Williams was so fond of the Ringsend scene that he lived there for a while in Thorncastle Street where John B Kearney was born, and of course the painter subsequently sailed regularly from the old port in the Iris, and would have over-nighted at Sandefjord too. He is in fact the definitive Ringsend maritime artist, and the picture in the NYC expresses this. And as it includes some of the Ringsend waterfront, we could say that it also includes John B Kearney, for in 1890 the precocious eleven-year-old Ringsend schoolboy was in the boatyards as much as possible, as he had already stated in his quietly stubborn way that his ultimate ambition was to be a yacht designer.

Not a boatbuilder or a shipwright or a harbour engineer, which is nevertheless what he was until he retired in 1944. But upon his leaving the day job - in which he'd been highly respected - he then devoted all his energies to what he had been doing all his life in his spare time. And with his death aged 88 in 1967, his gravestone in Glasnevin cemetery said it all: John Breslin Kearney (formerly of Dublin Port & Docks Board) Yacht Designer.

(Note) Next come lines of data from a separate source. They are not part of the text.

First-principles data

1. CdPbSe₂ [R-3m], [0001] axis strained uniaxially by +1%: r²SCAN strain averaged over the two transverse directions -0.332 %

* CuAuY₂Si₂ (P6̄m2, no. 187), neutral Si vacancy (VSi) (next to 3 Au), 24-atom cell, μi = μi(pure element): GGA-PBEsol formation energy E_f 2.00 eV
* Nb₃K₂RbO₉ (P3m1, no. 156): MVS conduction-band effective mass 1.08 m_e
* orthorhombic ZnSnN2 (Pna21), (100) surface, 8.8 Å film: r²SCAN average nearest-neighbor distance 1.979 Å, film thickness (nucleus to nucleus) 6.841 Å, minimum distance between any two atoms 1.892 Å
* W₁₇LaC₁₈ (R3m, no. 160): optB86b-vdW near-Fermi-level density of states (DOS, window half-width ≈ 0.4 eV) 0.293 states/eV per atom
* ZrHfY₂N₄ (P2/m, no. 10), neutral Hf vacancy (VHf), 64-atom cell, μi = μi(pure element): HSE (remark: doubtful: it includes the strain energy of another functional's geometry) formation energy E_f 3.74 eV
* Y8C4Bi (C2/m): r2SCAN+SOC near-Fermi-level density of states (DOS, window half-width ≈ 0.4 eV) 0.682 states/eV per atom
* ZnCdS₂, thin film exposing the (110) face, ~10 Å thick ({21-30} of the parent hexagonal lattice), outermost S replaced by O: GGA-PBEsol average nearest-neighbor distance 2.249 Å, separation of the outermost nuclei along the surface normal 9.582 Å, nearest-neighbor distance between a substituted site and the rest of the film 1.857 Å
* low-temperature orthorhombic NaCN (Pmmn): HSE calculated electronic band gap 6.88 eV
* ZnCd₂Te₃ (Cc, no. 9): r²SCAN calculated electronic band gap 1.32 eV
* Ga₈TeSe₇ (P1, no. 1), P atom occupying a Se lattice site (PSe) (site 3 of 7), substitution level 1/14: r2SCAN+D3(BJ) (remark: doubtful: the moment doesn't fit the electron count, so bands are partly filled on this k-mesh) net spin magnetisation per cell 0.556 μB, largest atomic spin magnetic moment 0.083 μB
* Au₈SiGeO₈ (P4̄, no. 81): GGA-PBEsol harmonic average of the effective mass of holes over crystal directions 1.157 m_e, isotropic shear modulus μ (Hill approximation) 8.77 GPa, modulus of elasticity (Hill average) 25.45 GPa, max. Γ phonon freq. (computed cell) 854.9 cm⁻¹, Au₄SiO₄–Au₄GeO₄ mixing energy (P42/n endmembers as reference) -0.304 meV atom⁻¹, Poisson's ratio (Hill) 0.451
* PtNi4CuAl4 (Amm2), (010) surface, 7.6 Å film: r²SCAN surface energy per unit area 1.95 J/m²
* rubidium tetrachlorochromate(II) (Rb₂CrCl₄) (I4/mmm, no. 139), (001) surface plane, 7.9 Å thick: MACE-MPA-0 (machine-learned potential) surface energy per unit area 0.07 J/m²
* AlCuMg₁₄ (P6̄m2, no. 187), neutral Mg vacancy (VMg) (next to 12 Mg), calculated in a cell of 48 atoms: HISS near-Fermi-level density of states (DOS, window half-width ≈ 0.4 eV) 0.286 states/eV per atom
* CoTeBr (C2/m), sheet, 5 layers: N12-SX EA 3.87 eV
* Ta3Ti2C5 (R-3m), neutral Ta vacancy (site 2 of 2), 40-atom cell, from the pure elements: HSE (remark: doubtful: it includes the strain energy of another functional's geometry) formation energy E_f 4.58 eV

orthorhombic Ti4CN3 in No. 47, +4.5% (001) biaxial strain / PBE / density of states within about 0.2 eV of the Fermi energy 0.388 states/eV per atom
rhombohedral ReIrCu2N6 (rhenium iridium copper nitride) in No. 148, external pressure of 16 GPa / optB88-vdW / density of states within about 0.2 eV of the Fermi energy 0.560 states/eV per atom
PtFe5 in Cmmm / PBE / density of states within about 0.2 eV of the Fermi energy 0.613 states/eV per atom / electron spin polarization in an energy window around EF -48.10 % / largest local magnetic moment (spin contribution) 2.813 Bohr magnetons
hexagonal Mn-Hg-Pb compound Mn4HgPb in No. 187, +1.2% (10-10) biaxial strain / WC / density of states within about 0.2 eV of the Fermi energy 0.899 states/eV per atom / electron spin polarization in an energy window around EF 15.91 % / largest local magnetic moment (spin contribution) 3.435 Bohr magnetons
Simulation summary

TaPd2 (Cmcm) by PBEsol+DMFT → long-time d-shell moment in the paramagnet (maximum over sites) 0.011 μB, maximum instantaneous local moment of a d shell 0.815 μB, m*/m_band 1.013
rhombohedral RbCrF6 (No. 148), -3.6% biaxial strain in the (0001) plane, other dimensions held by PBEsol+DMFT → long-time d-shell moment in the paramagnet (maximum over sites) 0.995 μB, maximum instantaneous local moment of a d shell 1.662 μB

r2SCAN meta-GGA predicts that Zr3Co2Ru (space group P4/mmm) has a bulk modulus B0 of 152 GPa.

r2SCAN meta-GGA predicts that Y2ReC2 (space group Pnma) has a bulk modulus B0 of 127 GPa.

r2SCAN meta-GGA predicts that DyZn5 (space group P6/mmm) has a bulk modulus B0 of 93 GPa.

r2SCAN meta-GGA predicts that CrVS3 (space group R-3) has a bulk modulus B0 of 96 GPa.

r2SCAN meta-GGA gives TbPdGa (space group Pnma) a bulk modulus B0 of 103 GPa.

r²SCAN+rVV10 predicts that Cs2ScInBr6 (space group R-3) has a bulk modulus B0 of 19 GPa.

r²SCAN+rVV10 gives zirconium nitride bromide (space group Pmmn) a bulk modulus B0 of 43 GPa.

r2SCAN meta-GGA predicts that EuAgSeF (space group P4/nmm) has a bulk modulus B0 of 62 GPa.

r2SCAN meta-GGA predicts that HfRh2Si2 (space group I4/mmm) has a bulk modulus B0 of 210 GPa.

r2SCAN meta-GGA gives ScIr3B2 (space group P6/mmm) a bulk modulus B0 of 273 GPa.

r2SCAN meta-GGA gives Sc3Ni2Cu2 (space group C2/m) a bulk modulus B0 of 104 GPa.

r2SCAN meta-GGA gives Ca2Ni3RuSi4 (space group P-4m2) a bulk modulus B0 of 126 GPa.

Computed values

HSE06 predicts that Be₄HgTe₅ [I-4m2, no. 119] has a calculated least direct gap of 2.23 eV and a calculated band gap with spin-orbit coupling of 1.65 eV.
HSE06 predicts that NaGeSiN₃ [Cc, no. 9] has a calculated least direct gap of 5.20 eV.
r²SCAN gives CoTaB₃ [Cmcm, no. 63] a density of 10.52 g/cm³, a cohesive energy of 6.80 eV/atom and a states at Fermi level of 0.238 per eV per atom.
HSE06 predicts that ilmenite magnesium metastannate has a calculated band gap of 4.51 eV. Measurements on MgSnO3 (phase not stated) find an optical gap of 3.38 eV (film, direct allowed, spray-deposited from 1:1 Mg:Sn solution, annealed at 500 C, Tauc plot).
r²SCAN gives the (0001) surface of Al₂Ag₆Mg [P-3m1, no. 164] a surface energy of 0.93 J/m².
r²SCAN gives ordered Ba₀.₅Ca₀.₅Mg₂N₂ [P-3m1, no. 164] a formation energy of -0.85 eV per atom.
r2SCAN+D4 predicts that MoTaSb₃S₄ [P-1, no. 2] has a density of 6.16 g/cm³, an energy above competing phases of 54 meV/atom and a states at Fermi level of 0.28 per eV per atom.
PBEsol predicts that AlThLa₅Ge₅ [P2₁/m, no. 11] has a density of 7.00 g/cm³, an energy above competing phases of 43 meV/atom and a states at Fermi level of 0.86 per eV per atom.
r2SCAN+U predicts that HfThCu₇Ba₁₆Te₇O₄₈ [P4/mmm, no. 123] (remark: the magnetic order is undecided) has a magnetisation of 0.01 T and a lead of parallel spins over the best other order of -11.7 meV per magnetic atom.
r²SCAN gives the (110) surface of IrLaSrH₆Te [P2/m, no. 10] a surface energy of 0.41 J/m².
r²SCAN gives Rh₇LiO₁₂ [R3, no. 146] a density of 7.36 g/cm³, an energy above competing phases of 32 meV/atom, a cohesive energy of 4.68 eV/atom and a states at Fermi level of 0.41 per eV per atom.
r²SCAN gives LuHfO3Br [P21/c] a density of 8.36 g/cm³, an energy above competing phases of 36 meV/atom and a cohesive energy of 6.87 eV/atom.
r²SCAN gives LiSr2AlSb2Se [P2/m] a formation energy of -1.25 eV per atom.
r²SCAN gives Sc₇SrAs₄S₄ [Pmmm, no. 47] a surface energy of the lowest termination of the easiest face of 0.54 J/m² and a work function of the lowest termination of the easiest face of 1.76 eV.
r²SCAN predicts that CaYPt2Sb2 [P-4m2] has a shear modulus of 39 GPa and a Young's modulus of 102 GPa.
r²SCAN gives SbB3O6 [Pa-3] a magnetic moment of 0.00 μB per atom.
r2SCAN+rVV10 gives TiAu₂K₂Te₄ [C222, no. 21] a calculated band gap of 0.89 eV.
r²SCAN predicts that the (0001) surface of Ti2V4Ge3C4 [P-6m2] has a surface energy of 1.15 J/m².
r²SCAN predicts that the (211) surface of Ga₂InSc₂ [P4/mbm, no. 127] has a surface energy of 1.22 J/m².
HSE06 with spin-orbit coupling where it matters, at 300 K predicts that PdP₂ (palladium diphosphide) [C2/c, no. 15] has a density-of-states mass of the holes in HSE06 of 2.94 mₑ.
HSE06 with spin-orbit coupling predicts that Cs₂SiI₆ [Fm-3m, no. 225] has an excess of the least direct gap over the band gap by HSE06 with spin-orbit coupling of 0.00 eV and a narrowing of HSE06's band gap by spin-orbit coupling of 0.14 eV.
r²SCAN predicts that MnFe5Ge3 [P-31m] has a volume of 12.6 Å³ per atom.
r²SCAN predicts that PaFe4P12 [Im-3] has a volume of 13.7 Å³ per atom.
r²SCAN predicts that the (100) surface of CsGeOF [Pna2₁, no. 33] has a surface energy of 0.26 J/m².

And if you wonder how on earth we have come to a consideration of John Kearney's memorial stone in an article which purports to be about the social glues which keep boat partnerships in good order, believe me when you get involved with the boys of the Graphic Cruisers Club you never know where it's all going to end.

We've already discovered that in later life Alexander Williams devoted much energy to his garden in Achill while at the same time continuing to be an active member of the Royal Hibernian Academy in Dublin. As for George Prescott, he too broadened his already extensive interests, and in his eighties he was much into amateur opera production, even being so deeply involved as to paint the stage scenery himself.

Dublin too was expanding, so he accepted that a move eastward was needed if he was going to be able to continue to commune directly with his beloved sea. So he left Sandefjord, and the final decades of his wonderful life were spent at his new home at The Hermitage on Merrion Strand. Needless to say, Alexander Williams provided him with a painting of The Hermitage which captured the then unspoilt nature of a place you'd scarcely recognize today.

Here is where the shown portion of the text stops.